Reputation: 112
I would like to have each message in the flink consumer stream produce multiple messages, each via a seperate thread, to some topic in kafka using flink kafka producer.Im writing the program in Scala but answers in Java will do
Something like this:
def thread(x:String): Thread =
{
val thread_ = new Thread {
override def run {
val str = some_processing(x)
flink_producer(str)
}
}
return thread_
}
val stream = flink_consumer()
stream.map(x =>{
var i = 0
while(i < 10){
val th = thread(x)
th.start()
i = i+1
}
})
So for each input in flink consumer I would like to produce 10 messages to some other queue using multi-threading.
Upvotes: 0
Views: 1026
Reputation: 461
Most of Flink operators are parallel operators, so there's no reason for you to create any kind of thread in your data pipeline, Flink should be the one that manages how many parallel instances could exist of an operator and if you want to set that value, you should use the following API method.

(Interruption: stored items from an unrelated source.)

{"formula": "gas-phase reaction Ti(NMe2)3(Me-amd) → Ti(NMe2)2(Me-amd) + NMe2", "case": "Me-amd: N,N'-dimethylacetamidinato", "xc": "a collision-limit estimate on r²SCAN-D4//PBE0-D3(BJ)", "remark": "not checked against measurements", "common logarithm of an upper bound on the high-pressure-limit rate constant in s⁻¹ at 200 °C": -9.4, "common logarithm of an upper bound on the high-pressure-limit rate constant in s⁻¹ at 300 °C": -4.2, "common logarithm of an upper bound on the high-pressure-limit rate constant in s⁻¹ at 400 °C": -0.6}
{"formula": "gas-phase reaction Si(OMe)3(OtBu) → Si(OMe)2(OtBu) + OMe", "xc": "a collision-limit estimate on ωB97M(2)//PBE0-D3(BJ)", "remark": "not checked against measurements", "common logarithm of an upper bound on the high-pressure-limit rate constant in s⁻¹ at 200 °C": -37.8, "common logarithm of an upper bound on the high-pressure-limit rate constant in s⁻¹ at 300 °C": -27.8, "common logarithm of an upper bound on the high-pressure-limit rate constant in s⁻¹ at 400 °C": -20.7}
{"formula": "gas-phase reaction Ir(iPr-amd)(chd) → Ir(iPr-amd) + chd", "case": "chd: 1,3-cyclohexadiene, iPr-amd: N,N'-diisopropylacetamidinato", "xc": "a collision-limit estimate on r²SCAN-D4//PBE0-D3(BJ)", "remark": "not checked against measurements", "common logarithm of an upper bound on the high-pressure-limit rate constant in s⁻¹ at 200 °C": -25.4, "common logarithm of an upper bound on the high-pressure-limit rate constant in s⁻¹ at 300 °C": -17.4, "common logarithm of an upper bound on the high-pressure-limit rate constant in s⁻¹ at 400 °C": -11.8}
{"formula": "the gas-phase reaction Sr(mmp)2 → Sr(mmp) + mmp", "case": "mmp: 1-methoxy-2-methyl-2-propoxo", "xc": "a collision-limit estimate on CCSD(T)//PBE0-D3(BJ)", "remark": "not checked against measurements", "common logarithm of an upper bound on the high-pressure-limit rate constant in s⁻¹ at 200 °C": -29.2, "common logarithm of an upper bound on the high-pressure-limit rate constant in s⁻¹ at 300 °C": -20.5, "common logarithm of an upper bound on the high-pressure-limit rate constant in s⁻¹ at 400 °C": -14.4}
{"formula": "the gas-phase reaction SiCl3(NSi2H6) → SiCl3 + NSi2H6", "case": "NSi2H6: disilylamido", "xc": "a collision-limit estimate on PBE0-D3(BJ)", "remark": "not checked against measurements", "common logarithm of an upper bound on the high-pressure-limit rate constant in s⁻¹ at 200 °C": -30.7, "common logarithm of an upper bound on the high-pressure-limit rate constant in s⁻¹ at 300 °C": -21.8, "common logarithm of an upper bound on the high-pressure-limit rate constant in s⁻¹ at 400 °C": -15.6}
{"formula": "the gas-phase reaction [La(iPr)3]2 → 2 La(iPr)3", "xc": "a collision-limit estimate on ωB97M-V//PBE0-D3(BJ)", "remark": "not checked against measurements", "common logarithm of an upper bound on the high-pressure-limit rate constant in s⁻¹ at 200 °C": 1.8, "common logarithm of an upper bound on the high-pressure-limit rate constant in s⁻¹ at 300 °C": 5.0, "common logarithm of an upper bound on the high-pressure-limit rate constant in s⁻¹ at 400 °C": 7.2}
{"formula": "gas-phase reaction SiMe3(vinyl) → SiMe3 + vinyl", "xc": "a collision-limit estimate on PBE0-D3(BJ)", "remark": "not checked against measurements", "common logarithm of an upper bound on the high-pressure-limit rate constant in s⁻¹ at 200 °C": -25.2, "common logarithm of an upper bound on the high-pressure-limit rate constant in s⁻¹ at 300 °C": -17.5, "common logarithm of an upper bound on the high-pressure-limit rate constant in s⁻¹ at 400 °C": -12.1}
{"formula": "gas-phase reaction MoF5(NiPr2) → MoF5 + NiPr2", "xc": "a collision-limit estimate on ωB97M(2)//PBE0-D3(BJ)", "remark": "not checked against measurements", "common logarithm of an upper bound on the high-pressure-limit rate constant in s⁻¹ at 200 °C": -2.5, "common logarithm of an upper bound on the high-pressure-limit rate constant in s⁻¹ at 300 °C": 1.5, "common logarithm of an upper bound on the high-pressure-limit rate constant in s⁻¹ at 400 °C": 4.3}
{"formula": "gas-phase reaction [Sc(SiMe3)3]2 → 2 Sc(SiMe3)3", "xc": "a collision-limit estimate on PBE0-D3(BJ)", "remark": "not checked against measurements", "common logarithm of an upper bound on the high-pressure-limit rate constant in s⁻¹ at 200 °C": -17.7, "common logarithm of an upper bound on the high-pressure-limit rate constant in s⁻¹ at 300 °C": -10.7, "common logarithm of an upper bound on the high-pressure-limit rate constant in s⁻¹ at 400 °C": -5.9}
{"formula": "gas-phase reaction [Cd(OEt)2]2 → 2 Cd(OEt)2", "xc": "a collision-limit estimate on ωB97M(2)//PBE0-D3(BJ)", "remark": "not checked against measurements", "common logarithm of an upper bound on the high-pressure-limit rate constant in s⁻¹ at 200 °C": 0.9, "common logarithm of an upper bound on the high-pressure-limit rate constant in s⁻¹ at 300 °C": 4.1, "common logarithm of an upper bound on the high-pressure-limit rate constant in s⁻¹ at 400 °C": 6.3}
{"formula": "gas-phase reaction SiF3(dmp) → SiF3 + dmp", "case": "dmp: 3-dimethylaminopropyl", "xc": "a collision-limit estimate on CCSD(T)//PBE0-D3(BJ)", "remark": "not checked against measurements", "common logarithm of an upper bound on the high-pressure-limit rate constant in s⁻¹ at 200 °C": -26.4, "common logarithm of an upper bound on the high-pressure-limit rate constant in s⁻¹ at 300 °C": -18.1, "common logarithm of an upper bound on the high-pressure-limit rate constant in s⁻¹ at 400 °C": -12.2}
{"formula": "the gas-phase reaction Bi(NHMe)3 → Bi(NHMe)2 + NHMe", "xc": "a collision-limit estimate on r²SCAN-D4//PBE0-D3(BJ)", "remark": "not checked against measurements", "common logarithm of an upper bound on the high-pressure-limit rate constant in s⁻¹ at 200 °C": -2.4, "common logarithm of an upper bound on the high-pressure-limit rate constant in s⁻¹ at 300 °C": 1.3, "common logarithm of an upper bound on the high-pressure-limit rate constant in s⁻¹ at 400 °C": 4.0}
{"formula": "gas-phase reaction InH2(tBu) → InH2 + tBu", "xc": "a collision-limit estimate on PBE0-D3(BJ)", "remark": "not checked against measurements", "common logarithm of an upper bound on the high-pressure-limit rate constant in s⁻¹ at 200 °C": -3.7, "common logarithm of an upper bound on the high-pressure-limit rate constant in s⁻¹ at 300 °C": 0.1, "common logarithm of an upper bound on the high-pressure-limit rate constant in s⁻¹ at 400 °C": 2.8}
{"formula": "gas-phase reaction IrCl2 → IrCl + Cl", "xc": "a collision-limit estimate on CCSD(T)//PBE0-D3(BJ)", "remark": "not checked against measurements; spin-orbit coupling is treated only roughly", "common logarithm of an upper bound on the high-pressure-limit rate constant in s⁻¹ at 200 °C": -26.2, "common logarithm of an upper bound on the high-pressure-limit rate constant in s⁻¹ at 300 °C": -18.7, "common logarithm of an upper bound on the high-pressure-limit rate constant in s⁻¹ at 400 °C": -13.4}
{"formula": "gas-phase reaction SiMe3(NEt2) → SiMe3 + NEt2", "xc": "a collision-limit estimate on PBE0-D3(BJ)", "remark": "not checked against measurements", "common logarithm of an upper bound on the high-pressure-limit rate constant in s⁻¹ at 200 °C": -21.0, "common logarithm of an upper bound on the high-pressure-limit rate constant in s⁻¹ at 300 °C": -13.9, "common logarithm of an upper bound on the high-pressure-limit rate constant in s⁻¹ at 400 °C": -9.0}
{"formula": "gas-phase reaction Ga(nacnac)3 → Ga(nacnac)2 + nacnac", "case": "nacnac: N,N'-dimethyl-2,4-pentanediiminato", "xc": "a collision-limit estimate on PBE0-D3(BJ)", "remark": "not checked against measurements", "common logarithm of an upper bound on the high-pressure-limit rate constant in s⁻¹ at 200 °C": -5.8, "common logarithm of an upper bound on the high-pressure-limit rate constant in s⁻¹ at 300 °C": -0.7, "common logarithm of an upper bound on the high-pressure-limit rate constant in s⁻¹ at 400 °C": 2.8}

.setParallelism(N) //N is 10 for you,
You can get more info in Fink documentation
You sould do something like this:
Your code should look like this:
val stream = flink_consumer()
stream.flatMap((x, out) =>{
var i = 0
while(i < 10){
val valueToCollect = process(x,i)
out.collect(valueToCollect)
}
}).setParallelism(10)
.map(doSomethingWithGeneratedValues)
.addSink(sinkThatSendsDataToYourDesiredSystem)
Another aproach if you know how many parallel task you want to have
val stream = flink_consumer()
val resultStream = stream.map(process)
val sinkStream = resultStream.union(resultStream,resultStream,resultStream,...) // joins resultStream N times
sinkStream.addSink(sinkThatSendsDataToYourDesiredSystem)
Finally, you can also have multiple sinks for a DataStream
val stream = flink_consumer()
val resultStream = stream.map(process)
resultStream.addSink(sinkThatSendsDataToYourDesiredSystem)
resultStream.addSink(sinkThatSendsDataToYourDesiredSystem)
resultStream.addSink(sinkThatSendsDataToYourDesiredSystem)
...
N
...
resultStream.addSink(sinkThatSendsDataToYourDesiredSystem)
If you want to do parallel writes to your data sink, you must ensure that the sink you use has support to that kind of write operations.
Upvotes: 1